Plato was the first to say it; St. Thomas Aquinas among many other Christian writers articulated and emphasized it: Love is diffusive.
The universe, in keeping with its creator, continually expands along with our understanding of it. Likewise for theology; it expands as our knowledge deepens and at the rate at which God reveals his mysteries to the Church by means of the Holy Spirit.
One such revelation is called the Theology of the Body.
“I still have many things to say to you, but you cannot bear them now,” Jesus says in John’s Gospel. “When the Spirit of truth comes, he will guide you into all the truth; for he will not speak on his own, but will speak whatever he hears, and he will declare to you the things that are to come.”
In his biography of Pope John Paul II, George Weigel writes that the Theology of the Body is a ticking time bomb set to go off sometime in this century with “dramatic consequences.” He says that it has not yet been fully absorbed and integrated into the daily life of most Catholics but when it does, it will dramatically shift the way we think about and practise “every major theme in the creed.”
The Theology of the Body was a series of general audience addresses given by Pope John Paul II between 1979 and 1984. In these addresses, John Paul II presented a working theology for the role of the body in communicating God’s life to the world.
Christopher West, a foremost commentator on the Theology of the Body, writes that “the body, and it alone, is capable of making visible what is invisible: the spiritual and the divine. It was created to transfer into the visible reality of the world, the mystery hidden since time immemorial in God, and thus to be a sign of it.”

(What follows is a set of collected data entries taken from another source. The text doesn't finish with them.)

S -1.585 15.573 6.68
S 1.585 15.574 6.68
S 4.757 15.574 6.682
S 7.93 15.571 6.689
W 0 0 8.257
W 3.183 0.011 8.254
W 6.35 0.001 8.254
W 9.519 0.004 8.253
W 12.689 0.001 8.254
W 15.856 0.011 8.254
W 4.761 2.749 8.257
W 7.938 2.749 8.255
W 11.101 2.749 8.255
W 14.279 2.749 8.257
W 1.601 2.752 8.254
W 17.438 2.752 8.254
W -3.175 5.5 8.254
W 0 5.501 8.254
W 3.176 5.5 8.254
W 6.35 5.5 8.255
W 9.52 5.496 8.255
W 12.69 5.5 8.255
W -1.585 8.244 8.252
W 1.585 8.244 8.252
W 4.763 8.243 8.253
W 7.932 8.24 8.255
W 11.108 8.24 8.255
W 14.277 8.243 8.253
W -6.345 10.989 8.254
W -3.173 10.994 8.252
W 0 10.993 8.251
W 3.172 10.994 8.252
W 6.345 10.989 8.254
W 9.52 10.992 8.257
W -4.756 13.739 8.254
W -1.588 13.739 8.252
W 1.587 13.74 8.252
W 4.756 13.738 8.254
W 7.937 13.726 8.254
W 11.102 13.727 8.254
S 3.18 1.836 9.833
S 6.352 1.834 9.827
S 9.519 1.832 9.83
S 12.688 1.833 9.828
S 15.859 1.837 9.833
S 0 1.852 9.816
S -1.589 4.586 9.826
S 1.589 4.587 9.825
S 4.763 4.585 9.828
S 7.934 4.581 9.829
S 11.106 4.581 9.829
S 14.276 4.584 9.827
S -3.173 7.332 9.826
S 0 7.332 9.827
S 3.174 7.331 9.826
S 6.347 7.329 9.83
S 9.52 7.327 9.829
S 12.693 7.328 9.829
S -4.758 10.075 9.826
S -1.586 10.077 9.825
S 1.586 10.077 9.825
S 4.757 10.075 9.826
S 7.932 10.071 9.828
S 11.108 10.072 9.828
S -6.342 12.819 9.825
S -3.171 12.823 9.827
S 0 12.824 9.825
S 3.171 12.823 9.827
S 6.342 12.819 9.826
S 9.519 12.817 9.833
S -7.916 15.563 9.817
S -4.753 15.572 9.826
S -1.584 15.571 9.826
S 1.584 15.572 9.826
S 4.753 15.572 9.825
S 7.916 15.563 9.816
K -0.001 0.002 12.322

Relaxed structures from a DFT study of a Si dangling bond (backed by two Si and one O) near the interface of HfO2 on Si(001)

They can include metastable forms and reference structures, such as a clean host or a free molecule. Learned potentials proposed many of the starting structures, and made any amorphous part.

A reaction's end (H5Hf39O91Si104, net moment 1 μB), relaxed in r2SCAN:
239
Lattice="10.8885 0 0 0 10.8885 0 -0.3885 -0.5417 31.6355" pbc="T T T"
O 1.319 9.332 0.151
O 1.2 4.14 0.253
Si 7.628 8.361 0.368
Si 0.157 10.47 0.405
Si 5.344 10.687 0.422
Si 2.411 3.063 0.534
Si 7.437 3.164 0.725
Si 5.822 4.961 0.721
Si 10.878 5.177 0.655
Si 2.382 8.205 0.687
Si 1.239 1.302 1.674
Si 9.316 9.459 1.682
Si 6.528 1.317 1.828
Si 9.305 4.007 1.912
Si 3.972 4.091 1.927
Si 6.694 6.779 1.891
Si 3.921 9.481 1.88
Si 1.141 6.731 1.976
Si 8.006 -0.04 3.103
Si 10.725 2.586 3.141
Si 2.548 0.001 3.176
Si 5.281 8.106 3.228
Si 10.62 8.135 3.199
Si 5.214 2.637 3.278
Si 2.586 5.424 3.278
Si 8.052 5.451 3.288
Si 9.353 1.282 4.535
Si 1.189 3.995 4.534
Si 1.152 9.505 4.519
Si 6.664 9.496 4.529
Si 3.873 1.297 4.63
Si 6.628 4.042 4.569
Si 3.913 6.785 4.628
Si 9.38 6.783 4.655
Si 5.289 -0.063 5.922
Si 10.695 -0.057 5.925
Si 8.004 2.666 5.902
Si 10.756 5.379 5.931
Si 2.516 8.149 5.92
Si 7.985 8.147 5.947
Si 2.523 2.674 5.958
Si 5.271 5.394 5.955
Si 1.159 1.308 7.295
Si 6.642 1.309 7.289
Si 3.902 4.033 7.318
Si 9.367 4.026 7.268
Si 1.204 6.753 7.309
Si 6.634 6.773 7.295
Si 3.908 9.478 7.277
Si 9.351 9.482 7.32
Si 2.547 -0.049 8.622
Si 8.015 5.403 8.614
Si 5.252 8.112 8.646
Si 7.988 -0.047 8.676
Si 5.278 2.663 8.658
Si 10.707 2.678 8.651
Si 2.557 5.399 8.689
Si 10.712 8.106 8.665
Si 3.886 1.297 10.005
Si 9.359 1.326 10.021
Si 1.175 4.025 10.035
Si 6.659 4.06 9.979
Si 9.357 6.729 10.024
Si 3.933 6.755 10.046
Si 1.213 9.475 9.997
Si 6.599 9.471 10.021
Si -0.135 -0.035 11.337
Si 8.014 2.727 11.346
Si 7.945 8.063 11.345
Si 5.222 -0.059 11.375
Si 2.54 2.652 11.379
Si 5.304 5.373 11.377
Si 10.728 5.393 11.407
Si 2.562 8.123 11.374
Si 6.57 1.407 12.621
Si 9.356 9.453 12.579
Si 3.927 4.005 12.715
Si 1.252 6.739 12.744
Si 1.201 1.298 12.782
Si 9.369 4.037 12.789
Si 6.627 6.709 12.796
Si 3.886 9.461 12.794
Si 7.975 0.002 13.76
Si 10.69 8.119 13.945
Si -0.106 2.706 14.146
Si 5.249 2.665 14.106
Si 2.653 5.38 14.09
Si 5.223 8.051 14.136
Si 2.539 -0.054 14.181
Si 7.999 5.358 14.182
Si 6.685 9.571 15.139
Si 9.252 1.273 15.225
Si 9.482 6.736 15.401
Si 1.117 9.397 15.416
Si 1.32 4.07 15.527
Si 3.955 1.278 15.56
Si 6.559 4.026 15.55
Si 3.924 6.689 15.639
Si 8.133 8.319 16.394
Si 10.334 10.592 16.516
Si 7.663 2.275 16.605
Si 1.982 7.595 16.636
Si 5.556 -0.032 16.717
Si 0.342 5.846 16.712
Si 2.924 2.942 16.89
Si 5.144 5.179 17.095
O 9.206 9.459 17.198
O 6.652 1.115 17.256
O 7.024 7.636 17.339
O 4.05 3.982 17.613
O 10.573 0.439 17.997
O 8.388 2.884 17.992
H 2.18 8.053 18.033
O 5.03 9.903 17.985
H 9.345 2.78 18.117
O -0.024 5.387 18.232
O 2.371 2.31 18.313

Wherever there is something holy, there is always a battleground. And truly, our bodies are certainly subject to our wrath, abuse, and so much misunderstanding. So many of the divisive issues of our day are focused on what we are legally allowed to do to our bodies and to our children’s bodies.
But the battle is much more personal than politics. When the body is considered out of context, when it is divorced from its relationship to love, then destruction and selfishness abound.
But, if we abide in God and listen to his spirit at work in our souls, we are able to give and receive the very love of God with our bodies as the medium of transfer.
All of this is because of the great power of the body to speak loudly and clearly about God’s love.
“For it is impossible for the blood of bulls and goats to take away sins,” St. Paul writes to the Hebrews. “Consequently, when Christ came into the world, he said, ‘Sacrifices and offerings you have not desired, but a body you have prepared for me; in burnt offerings and sin offerings you have taken no pleasure.’”
Our ancestors relied on elaborate animal sacrifices to win favour with God. But Jesus tells us something new; our bodies are our connection to God the Father. They are from God and we can make “gifts of ourselves” by the way we live in our God-given bodies. We are each a unique and unrepeatable gift to the world.
We can make a gift of ourselves to the world in our everyday dealings by the way we express warmth and concern by our sheer physicality. In marriage, we express what words cannot in the total gift of ourselves to the other.
In Psalm 139 we read: “you knit me together in my mother’s womb” and “my frame was not hidden from you, when I was being made in secret.”
Because our bodies were so intentionally “prepared” for us, how could they not proclaim something about the creator?